Here is a short video of an elephant tasked with solving the simple problem of how to drag a piece of what looks like canvas to a human handler:
The most important thing to take away from this video is probably the fact that the elephant in question is good and smart and cool. Also important, though — and it’s subtle — is the way it steps aside to prevent its own weight from getting in the way of completing the task.
That’s a big deal, argue the researchers who ran this experiment, Rachel Dale and Joshua M. Plotnik.
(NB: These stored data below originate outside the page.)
Relaxed structures: Ti2SiGe

Films of Ti2SiGe with (100) faces were cut to different thicknesses. Each has the bulk's composition, and bare surfaces. Indices refer to the conventional cell of the ordered crystal (C2/m). The in-plane lattice was held at the bulk's, and all atoms relaxed.

The (100) surface of Ti2SiGe (C2/m), 4.4 Å film, relaxed in PBE (Quantum ESPRESSO):
8
Lattice="7.5855 0 0 0 3.6818 0 0 0 15.2551" pbc="T T F"
Ge 2.225 0 6.505
Ti 0.305 1.841 6.579
Ti 4.145 1.841 6.579
Si 6.018 0 6.696
Si 6.018 1.841 8.559
Ti 0.305 0 8.676
Ti 4.145 0 8.676
Ge 2.225 1.841 8.75

The (100) surface of Ti2SiGe (C2/m), 6.6 Å film, relaxed in PBE (Quantum ESPRESSO):
12
Lattice="7.5855 0 0 0 3.6818 0 0 0 17.4684" pbc="T T F"
Ge 2.328 0 6.441
Ti 0.386 1.841 6.615
Ti 4.27 1.841 6.615
Si 6.121 0 6.757
Ti 0.439 0 8.734
Ti 4.217 0 8.734
Ge 2.328 1.841 8.734
Si 6.121 1.841 8.734
Si 6.121 0 10.712
Ti 0.386 1.841 10.853
Ti 4.27 1.841 10.853
Ge 2.328 0 11.028

The (100) surface of Ti2SiGe (C2/m), 8.9 Å film, relaxed in PBE (Quantum ESPRESSO):
16
Lattice="7.5855 0 0 0 3.6818 0 0 0 19.6817" pbc="T T F"
Ge 2.434 0 6.423
Ti 0.49 1.841 6.534
Ti 4.379 1.841 6.534
Si 6.227 0 6.699
Ti 0.495 0 8.694
Ti 4.371 0 8.694
Ge 2.433 1.841 8.666
Si 6.226 1.841 8.684
Ge 2.428 0 11.016
Si 6.221 0 10.997
Ti 0.49 1.841 10.988
Ti 4.366 1.841 10.987
Si 6.22 1.841 12.982
Ti 0.483 0 13.148
Ti 4.371 0 13.147
Ge 2.427 1.841 13.258

The (100) surface of Ti2SiGe (C2/m), 11.1 Å film, relaxed in PBE (Quantum ESPRESSO):
20
Lattice="7.5855 0 0 0 3.6818 0 0 0 21.8949" pbc="T T F"
Ge 2.551 0 6.423
Ti 0.61 1.841 6.539
Ti 4.49 1.841 6.537
Si 6.342 0 6.714
Ti 0.621 0 8.68
Ti 4.472 0 8.679
Ge 2.547 1.841 8.685
Si 6.34 1.841 8.701
Ge 2.533 0 10.947
Si 6.326 0 10.947
Ti 0.551 1.841 10.949
Ti 4.516 1.841 10.946
Ti 0.595 0 13.216
Ti 4.445 0 13.215
Ge 2.52 1.841 13.21
Si 6.312 1.841 13.194
Si 6.31 0 15.181
Ti 0.577 1.841 15.358
Ti 4.457 1.841 15.356
Ge 2.516 0 15.472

As they argue in a new study just published in Scientific Reports, this task demonstrates that elephants, or any other type of animal, are capable of a certain type of complex thought.
As the accompanying press release explains, “Self-awareness in both animals and young children is usually tested using the ‘mirror self-recognition test’ to see if they understand that the reflection in front of them is actually their own. Only a few species have so far shown themselves capable of self-recognition — great apes, dolphins, magpies, and elephants. It is thought to be linked to more complex forms of perspective-taking and empathy.”
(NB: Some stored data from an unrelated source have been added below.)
Relaxed structures: GeSi2

Films of GeSi2 were cut with (001), (010), (100) or (110) faces. Hydrogen caps every broken bond. Indices refer to the conventional cell of the ordered crystal (C2/m). On the cubic axes of the simpler crystal in which Si and Ge aren't told apart, (001) is of the type {311}, (010) is of the type {110}, (100) is of the type {110} and (110) is of the type {210}. The in-plane lattice was held at the bulk's, and all atoms relaxed.

The (001) surface of GeSi2 (C2/m), 10.0 Å film, hydrogen-capped, relaxed in PBEsol (GPAW):
18
Lattice="3.9077 0 0 -1.9539 6.4618 0 0 0 25.283" pbc="T T F"
H 1.954 2.671 6.729
H 1.954 5.167 7.034
Ge 1.954 3.811 7.796
H 0 0.505 8.288
Si 0 3.51 9.129
Si 0 1.216 9.622
Si 1.954 0.584 10.781
Si 0 4.728 11.132
Ge 1.954 4.149 12.398
Ge 1.954 1.741 12.885
Si 0 1.162 14.151
Si 1.954 5.305 14.502
Si 0 4.673 15.661
Si 0 2.38 16.154
H 0 5.385 16.995
Ge 1.954 2.079 17.487
H 1.954 0.722 18.249
H 1.954 3.218 18.554

The (010) surface of GeSi2 (C2/m), 7.8 Å film, hydrogen-capped, relaxed in PBEsol (GPAW):
36
Lattice="11.695 0 0 -0.0048 5.5096 0 0 0 21.4011" pbc="T T F"
H 6.857 1.574 6.501
H 4.834 3.936 6.501
H 10.688 1.529 6.562
H 2.921 1.601 6.602
H 8.769 3.909 6.602
H 1.002 3.981 6.562
Si 10.716 0.643 7.785
Si 2.896 0.702 7.816
Ge 6.854 0.687 7.789
Ge 4.836 4.823 7.789
Si 8.794 4.808 7.816
Si 0.974 4.866 7.785
Ge 10.693 2.042 9.732
Si 2.942 2.05 9.737
Si 6.824 2.106 9.716
Si 4.866 3.404 9.716
Ge 0.997 3.468 9.732
Si 8.748 3.459 9.737
Si 10.716 0.649 11.685
Si 2.903 0.705 11.664
Ge 6.847 0.713 11.669
Ge 4.843 4.797 11.669
Si 8.787 4.805 11.664
Si 0.974 4.861 11.685
Si 2.949 2.053 13.585
Si 6.824 2.111 13.616
Ge 10.686 2.068 13.612
Ge 1.004 3.441 13.612
Si 4.866 3.398 13.616
Si 8.741 3.457 13.585
H 2.924 1.154 14.799
H 6.852 1.226 14.839
H 4.838 4.283 14.839
H 8.766 4.356 14.799
H 10.684 1.181 14.9
H 1.007 4.329 14.9

The (100) surface of GeSi2 (C2/m), 11.7 Å film, hydrogen-capped, relaxed in PBEsol (GPAW):
16
Lattice="3.9077 0 0 0 5.5096 0 0 0 25.2346" pbc="T T F"
H 1.954 0.184 6.529
H 0 2.569 6.518
Ge 0 3.476 7.794
Si 1.954 4.845 7.778
Si 1.954 0.71 9.678
Si 0 2.043 9.719
Si 0 3.4 11.639
Ge 1.954 4.795 11.615
Ge 1.954 0.704 13.619
Si 0 2.099 13.595
Si 0 3.456 15.516
Si 1.954 4.79 15.557
Ge 0 2.024 17.441
Si 1.954 0.654 17.457
H 0 2.931 18.716
H 1.954 5.315 18.706

The (110) surface of GeSi2 (C2/m), 11.1 Å film, hydrogen-capped, relaxed in PBEsol (GPAW):
26
Lattice="5.5096 0 0 -2.7498 6.1653 0 0 0 25.9019" pbc="T T F"
H 1.874 4.341 6.713
H 2.959 0.047 6.873
H 3.893 3.015 7.228
Ge 0.861 5.046 7.669
H 1.479 1.229 7.772
Si -0.717 3.396 8.379
Si 0.615 1.564 8.964
Si 2.103 5.851 9.551
Si 3.464 4.054 10.197
Ge 2.044 2.199 10.783
Ge 3.454 0.289 11.404
Si -0.702 4.609 12.044
Si 0.654 2.786 12.652
Si 4.855 0.929 13.249
Si -2.048 5.272 13.858
Ge 2.056 3.427 14.498
Ge 3.466 1.517 15.119
Si -0.704 5.827 15.705
Si 0.657 4.03 16.351
Si -0.615 2.152 16.938
Si 0.717 0.32 17.523
H 4.031 2.487 18.13
Ge 1.898 4.835 18.233
H 1.617 0.701 18.674
H 2.551 3.669 19.029
H 0.886 5.54 19.188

Some critics believe self-recognition can only tell us so much about another being’s cognition — so the test completed by the elephant, known as a body-awareness test, has been proposed a complement. A body-awareness test, the thinking goes, “could demonstrate an individual’s understanding of its body in relation to its physical environment, which may be easier to define than the distinction between oneself and another demonstrated through success at the mirror test.”
It will be interesting to see how other animals fare at this test, of course. But in the meantime, this is yet more evidence that everyone should be staunchly pro-elephant.